What will happen if I become Incapacitated? 2017-07-19T09:03:30+00:00

If you had a stroke or an accident that left you mentally or physically incapacitated you would need someone to manage your affairs. Sooner or later, your signature would be required to manage a bank account, pay a bill or handle your property. If you are unable to sign your name, a court will get to decide who should handle your affairs.

Can I just give away my assets to my children? 2017-07-19T09:01:43+00:00

Yes. However, this exposes the children to capital gains taxes that usually far exceed what it would have cost to probate the estate! It also exposes your assets to your children’s creditors – assets they could easily lose to settle a judgment against one of their children! Joint ownership of assets with your children is almost always the most expensive way to pass your assets to your children.

Can I avoid Probate having a Will? 2017-07-19T09:00:07+00:00

No. In fact, a will is the very reason for probate. A will must be proven in probate court. If you have a will, your estate must be probated.

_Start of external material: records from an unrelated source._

Simulation summary

Compound; Space group; Case; experiment; Method; Remark; Volume [Å³ per atom]
AuS2Sb; P3m1, No. 156; pressurized to 1 GPa; -; PW91; -; 26.2
carbon; R-3, No. 148; -; C (Fd-3m): volume 5.67 Å³/atom (diffraction); PBEsol; -; 5.5
F4HgRb2; I4/mmm, No. 139; -; -; SevenNet-0+D3(BJ) (machine-learned potential); -; 21.1
MoNb3S7Se; P3m1, No. 156; -; -; GFN1-xTB (tight binding); doubtful: it relaxed to a cell whose proportions differ from the given one's by over 8%; 16.7
cubic perovskite potassium metaniobate; -; -; KNbO3 (P4mm): volume 12.98 Å³/atom (diffraction); PBE; -; 13.0
Ge4S3Se5; C2, No. 5; biaxially strained by -2% in the (001) plane; -; PBE; -; 27.1
In2SSe; R3m, No. 160; -; -; r2SCAN+D3(BJ); -; 28.0
wurtzite indium mononitride; -; biaxially strained by -1.2% in the (11-20) plane; unstrained InN (P63mc): volume 15.39 Å³/atom (diffraction); MACE-MPA-0 (machine-learned potential); -; 15.9
Ba2HfO6Zr; P4/mmm, No. 123; -; -; r2SCAN; -; 14.7
MoAl5; P6322; -1% uniaxial strain along [0001]; unstrained MoAl5 (P6322): volume 15.43 Å³/atom (diffraction); r2SCAN; -; 15.0
Al3AsPSb; Cm, No. 8; -; -; PET-OMat-S+D3(BJ) (machine-learned potential); -; 23.8
HgSe2Zn; P2, No. 3; -; -; MACE-MPA-0 (machine-learned potential); -; 24.3
ZnGa2S4; C2; -; -; PBEsol; -; 20.6
Al2SSe; R3m, No. 160; -; -; PBE+D3(BJ); -; 22.9
Fe3P4Pt3Sc; Amm2, No. 38; magnetic moments reversed on every other (001) plane; -; PBE; -; 13.5
AlGa2Sb3; I-4m2, No. 119; biaxially strained by -2% in the (001) plane; -; PBEsol; -; 28.2
AgIn; P-6m2; -; -; PBEsol; -; 19.8
FeMnNi3Pd3; P-4m2, No. 115; -; -; PBEsol; -; 12.5
HfS6Zr2; P-3m1, No. 164; -; -; PBEsol; -; 18.4
cubic cobaltosic oxide; -; -; volume 9.37 Å³/atom (diffraction); PBEsol; not the ground state; 9.1
rhombohedral elemental antimony; R-3m, No. 166; -; volume 29.96 Å³/atom (4 K, diffraction); PBE; -; 32.4
Ga2InLuO6; P-3m1, No. 164; -; -; SevenNet-0+D3(BJ) (machine-learned potential); -; 11.8
copper indium selenide; Pmn2_1, No. 31; biaxially strained by +2% in the (010) plane; unstrained CuInSe2 (I-42d): volume 24.26 Å³/atom (diffraction); SevenNet-l3i5 (machine-learned potential); -; 26.2
luzonite AlAs4Ga3; P-43m, No. 215; pressurized to 6 GPa; -; PBE; -; 22.1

Will Heirs have access to accounts immediately? 2017-07-19T08:58:45+00:00

No. Until the probate process is completed, your bank and other financial custodians will simply refuse to release your assets to your heirs. During the course of the procedure the assets are frozen and are not accessible. Most family financial needs must be put on hold while the court sifts through potential heirs, creditors, debtors, and possible legal challenges to the will.

How long does the Probate Process take? 2017-07-19T08:57:40+00:00

This depends on the probate process best suited for the estate. The process can take as little as 10 days or as long as 18 months.

What is Probate? 2017-07-19T08:51:44+00:00

Probate is a process that changes title to assets and also guarantees the authenticity and legality of your Last Will and Testament. At your death it permits your financial custodians (banks, credit unions, stockbrokers, registrar of deeds, etc.) to safely release your savings accounts, stocks, real estate, etc. into the possession of your legal heirs, free from the fear of possible lawsuits by disinherited or disgruntled heirs.